Exercise requirements:
Answer these from the thread on optimizing Ruby's JSON:
1. For roughly what share of the use case does byroot want to make Oj unnecessary?
2. What does onli call a godsend when dealing with large files?
3. At which company did wkjagt work in the same office as the person described as "insanely productive"?

[HN Gopher] Optimizing Ruby's JSON, Part 1
___________________________________________________________________
Optimizing Ruby's JSON, Part 1
Author : todsacerdoti
Score : 224 points
Date : 2024-12-18 00:08 UTC (22 hours ago)
(HTM) web link (byroot.github.io)
(TXT) w3m dump (byroot.github.io)
| hahahacorn wrote:
| Great read & great work from the author, is there any reason to
| use Oj going forward?
| byroot wrote:
| Author here.
|
| Oj has an extremely large API that I have no intent on
| emulating in the default json gem, things such as "SAJ" (SAX
| style parsing), various escaping schemes etc.
|
| My goal is only to make it unnecessary for the 95% or so use
| case, so yes, Oj will remain useful to some people for a bunch
| of uses cases.
| onli wrote:
| Sax style parsing is a godsend when dealing with large files,
| regardless of json or xml. It's indeed what made me switch to
| a different json library in a Ruby project of mine (I'd have
| to look it up, but probably to oj).
| thiago_fm wrote:
| I love byroot's work. I'm always surpised not only by the kind of
| contributions he does but the sheer size of how much he does,
| insane productivity.
|
| Wish he would write more often, I've tried to get into ruby-core
| type of work more than once, but never found something that
| matched my skills so I could positively contribute and after a
| few weeks of no results the motivation would wear off, as it's
| really difficult to have the context he has shared in the
| article, for example.
|
| If more Ruby C people would write more often, I bet there'd be
| more people with the skills that are needed to improve Ruby
| further.
|
| The C profiler advice was great. Maybe I could just get a Ruby
| gem with C code and start playing again on optimizations :-)
| benoittgt wrote:
| There is this great serie of Peter Zhu too.
| https://blog.peterzhu.ca/ruby-c-ext/ Even if it's C extension,
| it helps understanding some concepts.
|
| But I agree with you.
| thiago_fm wrote:
| That's awesome, I personally wasn't aware of that series from
| Peter Zhu. Thanks!
| wkjagt wrote:
| > insane productivity
|
| He's insanely productive, but also insanely smart. I used to
| work in the same office as him at Shopify, and he's the kind of
| person whose level just seems unattainable.

Data for review:

With r²SCAN, we obtain for tetragonal Fe-Ir compound Fe₄Ir (space group I4/m) a highest magnetic moment on any atom of 2.94 Bohr magnetons, a saturation magnetization of 2.25 T, a magnitude of the spin polarisation of the Fermi-level density of states of 19 % and a FM stabilisation energy against the most favourable competing order of 112 meV per magnetic atom.
Calculations on monoclinic zinc manganese oxide (Zn₂Mn₃O₈) (space group C2/m) with r²SCAN yield a highest magnetic moment on any atom of 2.52 Bohr magnetons, a saturation magnetization of 0.00 T and a FM stabilisation energy against the most favourable competing order of -6 meV per magnetic atom.
With r2SCAN+rVV10, we obtain for cubic Ti-Nb-Pd compound Ti₂NbPd (space group Fm3̄m) (remark: the magnetic order is undecided) a highest magnetic moment on any atom of 0.10 Bohr magnetons, a saturation magnetization of 0.03 T, a magnitude of the spin polarisation of the Fermi-level density of states of 13 % and a FM stabilisation energy against the most favourable competing order of 1 meV per magnetic atom.
Calculations on monoclinic copper manganese aluminum oxide (Cu₈MnAl₁₅O₃₂) (space group C2/m) with r2SCANh (remark: the magnetic order is undecided) yield a highest magnetic moment on any atom of 2.65 Bohr magnetons, a saturation magnetization of 0.09 T and a FM stabilisation energy against the most favourable competing order of -3 meV per magnetic atom.
With r2SCAN+U, we obtain for monoclinic barium ytterbium tungsten oxide (Ba₇YbW₁₆O₄₈) (space group Cm) a highest magnetic moment on any atom of 0.29 Bohr magnetons, a saturation magnetization of 0.00 T and a FM stabilisation energy against the most favourable competing order of 13 meV per magnetic atom.
Calculations on rhombohedral Sm-Co-Ga compound Sm₂Co₅Ga₂ (space group R3̄m) with r²SCAN (remark: 4f moments left out) yield a highest magnetic moment on any atom of 1.85 Bohr magnetons, a saturation magnetization of 0.21 T, a magnitude of the spin polarisation of the Fermi-level density of states of 32 % and a FM stabilisation energy against the most favourable competing order of -28 meV per magnetic atom.
With r²SCAN, we obtain for tetragonal cerium tantalum nitride (Ce₃Ta₂N₆) (space group I4/mmm) (remark: the magnetic order is undecided) a highest magnetic moment on any atom of 0.91 Bohr magnetons, a saturation magnetization of 0.22 T, a magnitude of the spin polarisation of the Fermi-level density of states of 59 % and a FM stabilisation energy against the most favourable competing order of 1 meV per magnetic atom.
With HSE06, we obtain for cubic manganese scandium oxide (MnSc₂O₄) (space group Fd3̄m) a highest magnetic moment on any atom of 4.14 Bohr magnetons, a saturation magnetization of 0.00 T and a FM stabilisation energy against the most favourable competing order of -6 meV per magnetic atom.
With r2SCAN+rVV10, we obtain for orthorhombic Sc₇Ge₂Te₂ (space group Imm2) a highest magnetic moment on any atom of 0.40 Bohr magnetons, a saturation magnetization of 0.00 T, a magnitude of the spin polarisation of the Fermi-level density of states of 0.00 % and a FM stabilisation energy against the most favourable competing order of -8 meV per magnetic atom.
Calculations on triclinic lithium vanadium oxide (Li₄V₅O₁₀) (space group P1̄) with r2SCAN+U yield a highest magnetic moment on any atom of 1.45 Bohr magnetons, a saturation magnetization of 0.00 T and a FM stabilisation energy against the most favourable competing order of -29 meV per magnetic atom.
With r2SCAN+rVV10, we obtain for B2 TiCo (space group Pm-3m) a highest magnetic moment on any atom of 1.39 Bohr magnetons, a saturation magnetization of 0.39 T, a magnitude of the spin polarisation of the Fermi-level density of states of 66 % and a FM stabilisation energy against the most favourable competing order of 83 meV per magnetic atom.
Calculations on Ag8Al7HfTe16 (space group I-4) with HSEsol yield a highest magnetic moment on any atom of 0.47 Bohr magnetons and a saturation magnetization of 0.01 T.
Calculations on orthorhombic manganese cobalt ruthenium arsenide (Mn₃CoRu₂As₃) (space group Amm2) with r²SCAN yield a highest magnetic moment on any atom of 3.82 Bohr magnetons, a saturation magnetization of 1.05 T, a magnitude of the spin polarisation of the Fermi-level density of states of 41 % and a FM stabilisation energy against the most favourable competing order of 30 meV per magnetic atom.
With r2SCAN+U, we obtain for triclinic Y₇HgMn₈Te₈O₄₈ (space group P1) (remark: the magnetic order is undecided) a highest magnetic moment on any atom of 3.35 Bohr magnetons, a saturation magnetization of 0.01 T and a FM stabilisation energy against the most favourable competing order of 0.0 meV per magnetic atom.
Calculations on tetragonal CrZr₈Si₇O₃₂ (space group I4̄) with PBE0 (remark: the magnetic order is undecided) yield a highest magnetic moment on any atom of 1.53 Bohr magnetons and a saturation magnetization of 0.05 T.
Calculations on Sr16RuSi7O32 (space group P1) with r2SCAN0 yield a highest magnetic moment on any atom of 0.94 Bohr magnetons and a saturation magnetization of 0.03 T.
With r²SCAN, we obtain for rhombohedral Hf-Mn-Fe compound Hf₃MnFe₈ (space group R3m) a highest magnetic moment on any atom of 3.65 Bohr magnetons, a saturation magnetization of 1.32 T, a magnitude of the spin polarisation of the Fermi-level density of states of 5 % and a FM stabilisation energy against the most favourable competing order of 81 meV per magnetic atom.
Calculations on triclinic copper vanadium molybdenum oxide (Cu₈V₇MoO₃₂) (space group P1) with r2SCAN+U+rVV10 (remark: the magnetic order is undecided) yield a highest magnetic moment on any atom of 0.68 Bohr magnetons, a saturation magnetization of 0.02 T and a FM stabilisation energy against the most favourable competing order of 0.0 meV per magnetic atom.
Calculations on tetragonal praseodymium uranium nitride (Pr₄UN₅) (space group I4/m) with r2SCAN+rVV10 (remark: 4f moments left out) yield a highest magnetic moment on any atom of 0.88 Bohr magnetons, a saturation magnetization of 0.00 T, a magnitude of the spin polarisation of the Fermi-level density of states of 0.00 % and a FM stabilisation energy against the most favourable competing order of -7 meV per magnetic atom.
With r²SCAN, we obtain for orthorhombic Ti-Fe compound Ti₆₃Fe (space group Fmm2) (remark: the magnetic order is undecided) a highest magnetic moment on any atom of 3.02 Bohr magnetons, a saturation magnetization of 0.00 T, a magnitude of the spin polarisation of the Fermi-level density of states of 0.00 % and a FM stabilisation energy against the most favourable competing order of -1 meV per magnetic atom.
Calculations on LiBaCa2 (space group P4mm) with r²SCAN (remark: the magnetic order is undecided) yield a highest magnetic moment on any atom of 0.06 Bohr magnetons, a saturation magnetization of 0.02 T and a magnitude of the spin polarisation of the Fermi-level density of states of 3 %.
Experimentally, Nd3Co13B2 (P6/mmm) has an ordered moment of 1.5 μB (for Nd, 295 K, 2e site, neutron diffraction) and a saturation moment per atom of 1.16 μB. With r²SCAN, we obtain for Nd3Co13B2 (space group P6/mmm) (remark: 4f moments left out; the magnetic order is undecided) a highest magnetic moment on any atom of 1.93 Bohr magnetons, a saturation magnetization of 0.84 T, a magnitude of the spin polarisation of the Fermi-level density of states of 58 % and a FM stabilisation energy against the most favourable competing order of 3 meV per magnetic atom.
With r2SCAN+rVV10, we obtain for rhombohedral silver niobium sulfide (AgNb₄S₈) (space group R3m) (remark: the magnetic order is undecided) a highest magnetic moment on any atom of 0.46 Bohr magnetons, a saturation magnetization of 0.09 T, a magnitude of the spin polarisation of the Fermi-level density of states of 39 % and a FM stabilisation energy against the most favourable competing order of 0.0 meV per magnetic atom.
Calculations on monoclinic WMo₇Br₁₆Cl₈ (space group Cm) with r2SCAN+U+rVV10 yield a highest magnetic moment on any atom of 2.12 Bohr magnetons, a saturation magnetization of 0.00 T and a FM stabilisation energy against the most favourable competing order of -140 meV per magnetic atom.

Exercise result:
1. 95% or so
2. Sax style parsing
3. Shopify